Good. It's no surprise because dillo2 needs a careful review of behaviour when facing strange/malicious values. Obviously this phase was procrastinated until basic functionality was completed. For instance, most probably you'll get to crash dillo2 by passing it some negative values in attributes. The problem of being robust when parsing garbage or malicious code needs a general strategy. I was delighted to read DJB's paper: "Some thoughts on security after ten years of qmail 1.0" (Strongly suggested to everyone!). There're lots of good ideas there, tried and true. It's clear that implementing them all is a huge task, but just a couple of them can make wonders, and reading the paper makes you think in a different way when designing code. For instance, in dlib, I took the simple approach of checking each function's input before processing (not 100% complete, but you get the idea), and it has proven rock solid. The extra time spent on checks doesn't impact performance noticeably, but the simplicity and joy of relying on a strong ADT set is priceless. Another strategy that allowed me to simplify dillo a lot, was to avoid multiple execution paths. With multiple paths, code gets much more complex, and maintenance is even harder, minor changes have side effects to track and testing depends on the path taken. A single path is tested by common use all the time, has only one place to make changes, is simpler to understand/debug/modify, and the simplicity leverage clearly overcomes the possible performace tradeoff. Beautifuly expressed: "The key to performance is elegance, not battalions of special cases." Jon Bentley and Doug McIlroy e.g. The CCC used to have one-branch-per-protocol. When it was switched to a single "universal" branch, CCC code size was reduced importantly, a lot of the complexity vanished, fixing a bug benefited all protocols, there were no multiple paths to track, etc. e.g.2 Memory handling in dillo. The general idea of trying to make each function deallocate what it allocated, made a hell of memory traceback debugging vanish. And the performance impact was unnoticed!
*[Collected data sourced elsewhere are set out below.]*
compound, symmetry, case, theory, formation energy from the elements [eV per atom], measured
BeAl2O4, Pnma, -, revTPSS, -3.02, "formation enthalpy = -2298.5 kJ/mol (chrysoberyl, 298 K)"
NaCl-type TmTe, -, 4f electrons in the valence, r2SCAN0, -1.66, -
chalcopyrite AgGaS2, I-42d, -, r2SCANh, -0.67, "formation enthalpy = -302.8 kJ/mol (298 K, EMF)"
KCN, Pmmn, -, "MACE-MPA-0 (a learned potential that was trained on PBE), at its own relaxed structure and not DFT's", -0.23, "KCN (Fm-3m): formation enthalpy = -26.9 kcal/mol, or -0.3888 eV/atom (298 K)"
naquite (FeSi), -, -, r2SCANh, -0.15, "formation enthalpy = -18.8 kcal/mol (293 K, aluminium solution calorimetry)"
Cr2Ca3Si3O12 garnet, -, -, GGA-PBEsol, -2.83, "formation enthalpy = -6034.6 kJ/mol (uvarovite, 298 K)"
CrSmO3, Pnma, -, r2SCAN+D4, -3.23, -
Cu6Sn5, C2/c, -, optB88-vdW, -0.01, "formation enthalpy = -77.4 kJ/mol (η', 298 K)"
NiHoSb, F-43m, -, revPBE+D3, -0.94, -
helvine (Mn4Be3Si3O12S), -, -, r2SCAN+U, -2.69, -
rock-salt RbH, Fm-3m, -, HSE06+D3, -0.28, "formation enthalpy = -52.3 kJ/mol (powder, tabulated standard enthalpy of formation)"
vysotskite (PdS), P42/m, -, r²SCAN, -0.47, "formation enthalpy = -75 kJ/mol, or -0.389 eV/atom"
xenotime YPO4, I41/amd, -, B3LYP, -3.28, -
Ag2KSbS3, P-1, -, GGA-PBE, -0.45, -
ScCl3, R-3, -, BEEF-vdW, -2.29, formation enthalpy = -925 kJ/mol (298 K)
sillenite-type Bi12SiO20, -, -, SCAN, -1.33, -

Furthermore I was able to reduce the ~100k page that was triggering a NULL pointer dereferencing to three tags (see the attached page).
Some digging around (html.cc is a monster ^^) revealed that
style_attrs.setBorderColor ( Color::createShaded(HT2LT(html), style_attrs.backgroundColor->getColor()));
in Html_tag_open_table was failing due to the fact that style_attrs.backgroundColor was NULL.
Html_tag_open_select sets the backgroundColor to NULL and this is inherited by the table tag since it's a child of the select tag.
Greping through the code shows that there are at least two other functions that set backgroundColor (and color) to NULL (Html_tag_open_input and Html_tag_open_isindex) and twelve locations calling getColor() on either color or backgroundColor.
I have no idea how to _properly_ fix this issue.
Not me either. I'd check what NULL means. A quick look hints towards a non inherited value: /** * \brief Reset those style attributes to their standard values, which are * not inherited, according to CSS. */ void StyleAttrs::resetValues () A default backgroundColor should be a good place to start. HTH.
Furthermore I'd suggest to break down html.cc into several files. It is about 6000 lines long (-> hard to dig into) and it takes gcc roughly five seconds to compile on my box.
I agree. The hard part is a good choice on what to separate. ;) -- Cheers Jorge.-